Saturday, January 28, 2006

On dating ...

Never heard of n+1 mag before. But, they're linked from AL DAILY.(Infinitely better than Al Jazeera, lemme tell ya :)). Why aren't they on my links? Hmm.) Can't be all that bad.

And what they write about? Sheesh. So true. No wonder Josh Harris kissed dating goodbye. Besides, I think other parts of the world might not be so crazy to arrange marriages and stuff, ya know. Some of my best friends have done it. And seem to be doing swimmingly.
With how many people did people used to sleep? It’s hard to tell. Language changes, and there’s the problem of bragging. Take the French. Stendhal in his treatise on love is expansive on the seduction strategies of his friends (hide under the bed; announce yourself so late in the night that kicking you out would already be a scandal), but in The Red and the Black Julien Sorel sleeps with exactly two women—and for this they cut off his head!
[snip]
Twenty years later, there was Greenwich Village. Edna St. Vincent Millay, riding back and forth all night on the ferry, was the most promiscuous literary woman of her time. But her biographer puts the grand total of her conquests at fourteen, and some of these, according to a rival biographer, are questionable—and three were “well-known homosexuals.” So ten. For the modern college senior, this is a busy but not extravagant Spring Break.
[snip]
Dating presents itself as an education in human relationships. In fact it’s an anti-education. You could invent no worse preparation for love, for marriage, than the tireless pursuit of the perfect partner.
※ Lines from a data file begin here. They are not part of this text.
Relaxed structures: P63/mcm Ta5N6(10-10) on P63/m Ti3Se4(10-10)

2 cells of Ta5N6(10-10) on 3 of Ti3Se4(10-10), with [1-210] along [1-210]; the film is strained by +2.9% and −4.8% in the plane and +0.6% along its normal. The learned potential PET-MAD placed the film on the substrate, for up to three pairs of terminations. DFT then relaxed up to 6 Å on each side of the interface, with the rest of the substrate held and the rest of the film rigid, and the same atoms of each slab alone.

The strained slab of P63/mcm Ta5N6(10-10) alone (72 N and 60 Ta atoms), relaxed in r2SCAN+rVV10:
132
Lattice="0 9.8573 0 -10.704 0 0 0 0 26.88" pbc="T T F"
N -3.17 0.547 6.744
N -3.17 5.475 6.744
N -6.125 2.063 6.766
N -6.125 6.992 6.766
Ta -1.851 1.968 6.897
Ta -1.851 6.897 6.897
Ta -4.745 1.29 7.786
Ta -4.745 6.219 7.786
Ta -7.1 3.082 8.09
N -8.509 4.601 8.057
Ta -7.1 8.011 8.09
N -8.509 9.53 8.057
N -3.233 2.841 8.205
N -0.474 2.898 8.198
Ta -1.883 4.559 8.201
N -3.233 7.77 8.205
N -0.474 7.827 8.198
Ta -1.883 9.487 8.201
Ta -9.917 1.078 8.262
N -5.737 4.574 8.345
Ta -9.917 6.006 8.262
N -5.737 9.502 8.345
N -8.506 2.06 9.506
N -8.506 6.989 9.506
N -5.842 2.138 9.557
Ta -9.836 3.692 9.587
N -5.842 7.067 9.557
Ta -9.836 8.62 9.587
N -3.222 0.428 9.674
N -0.525 0.427 9.69
Ta -7.185 0.468 9.738
Ta -4.412 3.725 9.698
Ta -7.185 5.396 9.738
N -3.222 5.357 9.674
N -0.525 5.356 9.69
Ta -4.412 8.654 9.698
Ta -1.857 2.068 9.754
Ta -1.857 6.997 9.754
Ta -7.181 2.86 11.174
N -3.211 2.908 11.221
N -0.443 2.941 11.195
N -8.572 4.497 11.173
N -5.8 4.507 11.185
Ta -1.835 4.582 11.21
Ta -7.181 7.789 11.174
N -3.211 7.837 11.221
N -0.443 7.87 11.195
N -8.572 9.426 11.173
N -5.8 9.435 11.185
Ta -1.835 9.511 11.21
Ta -1.835 2.078 12.648
Ta -1.835 7.007 12.648
Ta -7.189 0.436 12.652
N -3.19 0.442 12.717
N -0.479 0.443 12.717
N -8.545 2.075 12.719
N -5.834 2.074 12.721
Ta -9.863 3.728 12.684
Ta -4.511 3.728 12.687
Ta -7.189 5.365 12.652
N -3.19 5.37 12.717
N -0.479 5.371 12.717
N -8.545 7.003 12.719
N -5.834 7.003 12.721
Ta -9.863 8.657 12.684
Ta -4.511 8.656 12.687
Ta -9.862 1.26 14.198
Ta -4.511 1.264 14.195
Ta -7.192 2.901 14.231
N -3.189 2.907 14.161
N -0.479 2.905 14.159
N -8.545 4.537 14.166
N -5.832 4.538 14.163
Ta -1.833 4.544 14.228
Ta -9.862 6.189 14.198
Ta -4.511 6.192 14.195
Ta -7.192 7.83 14.231
N -3.189 7.835 14.161
N -0.479 7.834 14.159
N -8.545 9.466 14.166
N -5.832 9.467 14.163
Ta -1.833 9.472 14.228
Ta -7.183 0.397 15.669
N -3.214 0.481 15.704
N -0.471 0.463 15.699
N -8.547 2.078 15.665
N -5.82 2.052 15.684
Ta -1.837 2.11 15.709
Ta -7.183 5.325 15.669
N -3.214 5.41 15.704
N -0.471 5.391 15.699
N -8.547 7.006 15.665
N -5.82 6.98 15.684
Ta -1.837 7.039 15.709
Ta -7.219 2.921 17.113
Ta -7.219 7.849 17.113
Ta -9.802 1.23 17.158
Ta -4.526 1.315 17.248
N -5.828 4.532 17.213
Ta -1.857 4.5 17.158
N -8.549 4.569 17.191
Ta -9.802 6.159 17.158
Ta -4.526 6.244 17.248
Ta -1.857 9.428 17.158
N -8.549 9.498 17.191
N -5.828 9.46 17.213
N -0.489 2.836 17.326
N -0.489 7.765 17.326
N -3.174 2.882 17.352
N -3.174 7.81 17.352
N -0.405 0.397 18.557
Ta -4.606 3.798 18.607
N -0.405 5.326 18.557
Ta -4.606 8.727 18.607
Ta -7.25 0.44 18.673
N -3.245 0.394 18.736
N -8.614 2.131 18.688
N -3.245 5.323 18.736
Ta -7.25 5.369 18.673
N -8.614 7.06 18.688
Ta -1.779 1.886 18.762
N -5.851 2.048 18.756
Ta -1.779 6.814 18.762
N -5.851 6.976 18.756
Ta -10.127 3.673 19.1
Ta -10.127 8.602 19.1
Ta -7.246 3.001 19.995
Ta -7.246 7.93 19.995
N -0.764 2.85 20.126
N -8.541 4.431 20.13
N -0.764 7.778 20.126
N -8.541 9.36 20.13

Relaxed structures: NaAuS2O8

One point defect at a time was put into NaAuS2O8: O vacancy (site 2 of 4); Na vacancy. The perfect cell has 48 atoms. Its lattice was held, and the atoms relaxed.

NaAuS2O8 (P21/c), relaxed in r2SCAN:
{"group": "P2_1/c", "cell": {"a": 4.712, "b": 8.4, "c": 9.158, "beta": 114.82}, "sites": [["Au", "2c", 0, 0, 0.5], ["Na", "2a", 0, 0, 0], ["O", "4e", 0.2322, 0.1102, 0.2496], ["O", "4e", 0.2465, 0.7042, 0.0601], ["O", "4e", 0.319, 0.124, 0.8718], ["O", "4e", 0.3657, 0.1399, 0.5357], ["S", "4e", 0.3968, 0.2091, 0.3872]]}

NaAuS2O8 (P21/c), relaxed in PBEsol:
{"group": "P2_1/c", "cell": {"a": 4.729, "b": 8.532, "c": 9.258, "beta": 115.21}, "sites": [["Au", "2c", 0, 0, 0.5], ["Na", "2a", 0, 0, 0], ["O", "4e", 0.2299, 0.1092, 0.2513], ["O", "4e", 0.2446, 0.7006, 0.0558], ["O", "4e", 0.3228, 0.1285, 0.8763], ["O", "4e", 0.3651, 0.1368, 0.5373], ["S", "4e", 0.3966, 0.2057, 0.3898]]}

NaAuS2O8 (P21/c), relaxed in r2SCAN+D3(BJ)-ATM:
{"group": "P2_1/c", "cell": {"a": 4.703, "b": 8.218, "c": 9.106, "beta": 114.44}, "sites": [["Au", "2c", 0, 0, 0.5], ["Na", "2a", 0, 0, 0], ["O", "4e", 0.2364, 0.6087, 0.7491], ["O", "4e", 0.2462, 0.2085, 0.5615], ["O", "4e", 0.316, 0.6178, 0.3672], ["O", "4e", 0.3652, 0.6433, 0.0352], ["S", "4e", 0.3971, 0.7121, 0.8853]]}

A neutral O vacancy (site 2 of 4) in NaAuS2O8 (P21/c), 48-atom cell, relaxed in r2SCAN:
47
Lattice="3.8638 0 -8.3025 9.4238 0 0.0231 -4.7119 -8.4002 -0.0115" pbc="T T T"
Au 3.924 -4.143 -8.282
Au 8.842 -4.232 -8.179
O 0.825 -5.642 -8.029
O 5.549 -5.226 -7.985
O 4.962 -2.465 -7.876
O 10.05 -1.465 -7.561
S 10.533 -2.816 -7.474
S 6.413 -2.392 -7.312
O 6.606 -0.962 -7.18
O -0.797 -7.554 -6.253
O 4.006 -7.42 -6.214
O 1.528 -3.312 -6.209
O 6.563 -3.186 -6.13
O 8.587 -5.288 -5.289
O 3.936 -5.198 -5.176
S -0.512 -6.683 -5.145
S 4.225 -6.606 -5.055
O 0.976 -6.701 -4.748
O 5.695 -6.661 -4.576
O 5.052 -1.173 -4.455
O 9.737 -1.141 -4.365
Au 1.912 -8.384 -4.154
Au 6.625 -8.386 -4.101
Na 6.609 -4.235 -4.131
Na 1.948 -4.147 -4.113
O -1.193 -7.228 -3.876
O 3.476 -7.186 -3.84
O 2.854 -1.71 -3.654
O 7.548 -1.674 -3.556
S 4.339 -1.757 -3.219
O 4.639 -3.161 -3.103
S 9.025 -1.718 -3.125
O -0.091 -3.121 -3.02
O 2.124 -5.018 -2.067
O 4.595 -0.933 -2.076
O 6.868 -5.139 -2.044
O 9.282 -0.886 -1.982
O -2.417 -7.439 -1.204
O 1.896 -7.242 -1.076
S -2.241 -6.022 -0.983
S 2.359 -5.882 -0.94
O -0.784 -5.885 -0.523
O 3.797 -5.909 -0.502
O 7.8 -2.987 -0.197
Na -0.031 -8.261 -0.066
O 3.462 -2.901 -0.125
Na 0.49 -0.009 -0.001

A neutral O vacancy (site 2 of 4) in NaAuS2O8 (P21/c), 48-atom cell, relaxed in PBEsol:
47
Lattice="3.9212 0 -8.3866 9.4587 0 -0.0256 -4.7294 -8.5318 0.0128" pbc="T T T"
Au 3.969 -4.199 -8.356
Na 4.484 -0.052 -8.373
Au 8.907 -4.309 -8.287
O 0.842 -5.72 -8.09
O 5.599 -5.267 -8.064
O 5.023 -2.53 -7.983
O 10.124 -1.532 -7.697
S 10.601 -2.895 -7.594
S 6.484 -2.461 -7.416
O 6.672 -1.02 -7.306
O -0.767 -7.699 -6.3
O 4.034 -7.549 -6.265
O 1.56 -3.384 -6.269
O 6.636 -3.246 -6.218
O 8.641 -5.419 -5.374
S -0.494 -6.822 -5.182
O 3.984 -5.317 -5.204
S 4.257 -6.738 -5.095
O 0.998 -6.833 -4.766
O 5.734 -6.796 -4.609
O 5.11 -1.167 -4.533
O 9.803 -1.131 -4.46
Au 1.942 -8.511 -4.195
Au 6.672 -8.517 -4.178
Na 6.633 -4.331 -4.211
Na 2.002 -4.19 -4.144
O -1.183 -7.368 -3.906
O 3.499 -7.317 -3.874
O 2.89 -1.707 -3.754
O 7.604 -1.664 -3.645
S 4.379 -1.759 -3.3
O 4.663 -3.177 -3.203
S 9.089 -1.709 -3.209
O -0.071 -3.122 -3.062
O 6.894 -5.216 -2.083
O 2.123 -5.068 -2.079
O 4.627 -0.947 -2.137
O 9.351 -0.877 -2.058
O -2.399 -7.523 -1.165
O 1.892 -7.299 -1.069
S -2.253 -6.092 -0.957
S 2.35 -5.929 -0.939
O 3.796 -5.961 -0.489
O -0.796 -5.942 -0.471
O 7.831 -3.055 -0.234
Na -0.005 -8.397 -0.07
O 3.486 -2.976 -0.149

A neutral O vacancy (site 2 of 4) in NaAuS2O8 (P21/c), 48-atom cell, relaxed in r2SCAN+D3(BJ)-ATM:
47
Lattice="3.8218 0 -8.2647 9.4054 0 0.0621 -4.7027 -8.2178 -0.031" pbc="T T T"
Au 3.89 -4.051 -8.254
Au 8.801 -4.131 -8.112
O 0.8 -5.542 -7.997
O 5.511 -5.138 -7.947
O 4.92 -2.373 -7.833
O 10.02 -1.375 -7.467
S 10.496 -2.729 -7.401
S 6.363 -2.312 -7.249
O 6.559 -0.888 -7.08
O -0.827 -7.393 -6.232
O 3.994 -7.265 -6.194
O 1.522 -3.241 -6.187
O 6.498 -3.137 -6.087
O 8.553 -5.118 -5.253
O 3.906 -5.035 -5.181
S -0.533 -6.511 -5.136
S 4.203 -6.44 -5.044
O 0.956 -6.528 -4.745
O 5.669 -6.486 -4.555
O 5.014 -1.179 -4.42
O 9.703 -1.15 -4.316
Au 1.887 -8.21 -4.145
Au 6.593 -8.208 -4.057
Na 1.901 -4.086 -4.106
Na 6.591 -4.127 -4.079
O -1.211 -7.044 -3.862
O 3.451 -7.013 -3.828
O 2.825 -1.709 -3.598
O 7.509 -1.683 -3.522
S 4.312 -1.745 -3.169
S 8.982 -1.715 -3.077
O -0.111 -3.114 -2.989
O 4.621 -3.143 -3.025
O 2.151 -4.901 -2.055
O 6.846 -5.017 -2.007
O 4.575 -0.897 -2.047
O 9.223 -0.867 -1.945
O -2.428 -7.327 -1.236
O 1.915 -7.136 -1.095
S -2.238 -5.914 -1.001
S 2.373 -5.779 -0.938
O -0.777 -5.787 -0.553
O 3.809 -5.813 -0.487
O 7.795 -2.893 -0.173
Na -4.312 -8.171 -0.057
Na -0.044 -8.085 -0.064
O 3.466 -2.797 -0.1

A neutral Na vacancy in NaAuS2O8 (P21/c), 48-atom cell, spin-polarized, relaxed in r2SCAN:
{"group": "P-1", "cell": {"a": 9.158, "b": 9.424, "c": 9.631, "alpha": 60.71, "beta": 78.15, "gamma": 65.18}, "sites": [["Au", "1d", 0.5, 0, 0], ["Au", "1e", 0.5, 0.5, 0], ["Au", "2i", 0.0031, 0.7507, 0.4927], ["Na", "1c", 0, 0.5, 0], ["Na", "2i", 0.4992, 0.2509, 0.4999], ["O", "2i", 0.031, 0.9971, 0.6474], ["O", "2i", 0.0364, 0.4997, 0.6351], ["O", "2i", 0.0595, 0.2277, 0.3043], ["O", "2i", 0.0654, 0.7235, 0.2925], ["O", "2i", 0.1314, 0.5807, 0.1288], ["O", "2i", 0.1399, 0.1073, 0.1242], ["O", "2i", 0.2469, 0.9407, 0.8896], ["O", "2i", 0.2499, 0.4402, 0.8873], ["O", "2i", 0.2507, 0.4147, 0.3941], ["O", "2i", 0.2512, 0.9211, 0.3947], ["O", "2i", 0.3725, 0.0278, 0.6248], ["O", "2i", 0.374, 0.5277, 0.6226], ["O", "2i", 0.44, 0.7252, 0.7964], ["O", "2i", 0.4415, 0.2251, 0.7955], ["O", "2i", 0.4637, 0.6121, 0.1406], ["O", "2i", 0.4652, 0.1133, 0.1388], ["S", "2i", 0.1147, 0.5472, 0.2926], ["S", "2i", 0.117, 0.0557, 0.2913], ["S", "2i", 0.3844, 0.9063, 0.7926], ["S", "2i", 0.3883, 0.4064, 0.7898]]}

A neutral Na vacancy in NaAuS2O8 (P21/c), 48-atom cell, spin-polarized, relaxed in PBEsol:
{"group": "P-1", "cell": {"a": 9.258, "b": 9.459, "c": 9.755, "alpha": 61.0, "beta": 78.08, "gamma": 64.79}, "sites": [["Au", "1d", 0.5, 0, 0], ["Au", "1e", 0.5, 0.5, 0], ["Au", "2i", 0.0035, 0.7509, 0.4916], ["Na", "1c", 0, 0.5, 0], ["Na", "2i", 0.5, 0.7504, 0.5024], ["O", "2i", 0.0316, 0.9992, 0.6454], ["O", "2i", 0.0377, 0.5021, 0.6309], ["O", "2i", 0.0552, 0.2264, 0.3092], ["O", "2i", 0.0615, 0.7222, 0.2951], ["O", "2i", 0.1273, 0.5774, 0.1341], ["O", "2i", 0.1379, 0.107, 0.1297], ["O", "2i", 0.2493, 0.4123, 0.3958], ["O", "2i", 0.2496, 0.9189, 0.398], ["O", "2i", 0.2511, 0.9415, 0.8889], ["O", "2i", 0.2516, 0.4414, 0.8881], ["O", "2i", 0.3791, 0.5238, 0.6273], ["O", "2i", 0.3809, 0.0224, 0.6281], ["O", "2i", 0.4452, 0.2225, 0.7992], ["O", "2i", 0.4472, 0.7217, 0.7996], ["O", "2i", 0.4611, 0.1144, 0.1363], ["O", "2i", 0.462, 0.6143, 0.1367], ["S", "2i", 0.1126, 0.5441, 0.2963], ["S", "2i", 0.1157, 0.0536, 0.2956], ["S", "2i", 0.3899, 0.9045, 0.7949], ["S", "2i", 0.391, 0.4047, 0.7933]]}

A neutral Na vacancy in NaAuS2O8 (P21/c), 48-atom cell, spin-polarized, relaxed in r2SCAN+D3(BJ)-ATM:
{"group": "P-1", "cell": {"a": 9.106, "b": 9.406, "c": 9.468, "alpha": 60.22, "beta": 78.14, "gamma": 65.56}, "sites": [["Au", "1d", 0.5, 0, 0], ["Au", "1e", 0.5, 0.5, 0], ["Au", "2i", 0.0027, 0.7505, 0.4939], ["Na", "1c", 0, 0.5, 0], ["Na", "2i", 0.4996, 0.2493, 0.4996], ["O", "2i", 0.0312, 0.9956, 0.6493], ["O", "2i", 0.0358, 0.4978, 0.6392], ["O", "2i", 0.0611, 0.2302, 0.2986], ["O", "2i", 0.0664, 0.7266, 0.289], ["O", "2i", 0.1356, 0.585, 0.122], ["O", "2i", 0.142, 0.1082, 0.1171], ["O", "2i", 0.2443, 0.9379, 0.8924], ["O", "2i", 0.2497, 0.4371, 0.8892], ["O", "2i", 0.2511, 0.4169, 0.3947], ["O", "2i", 0.2515, 0.9226, 0.3943], ["O", "2i", 0.3651, 0.0328, 0.6193], ["O", "2i", 0.3688, 0.5328, 0.6164], ["O", "2i", 0.436, 0.7277, 0.7927], ["O", "2i", 0.4401, 0.2272, 0.7911], ["O", "2i", 0.4642, 0.6098, 0.1443], ["O", "2i", 0.4675, 0.111, 0.142], ["S", "2i", 0.1162, 0.5502, 0.2892], ["S", "2i", 0.1179, 0.0573, 0.2874], ["S", "2i", 0.3802, 0.9079, 0.7905], ["S", "2i", 0.3864, 0.4078, 0.7868]]}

Keep Looking, says dating. You’re Not Done Yet. What About That One? And That One? Dating, like the tyrant, seeks perfection (within a certain price range). Whereas the heart, like the eye, can only cling to imperfections: her funny stride, and the way her voice breaks, child-like, on the phone. And so the dater, self-baffling, seeks what the heart cannot understand.
Hmm. Maybe other cultures, and that bossy mama, Holy Mother Church, might be onto something? :-)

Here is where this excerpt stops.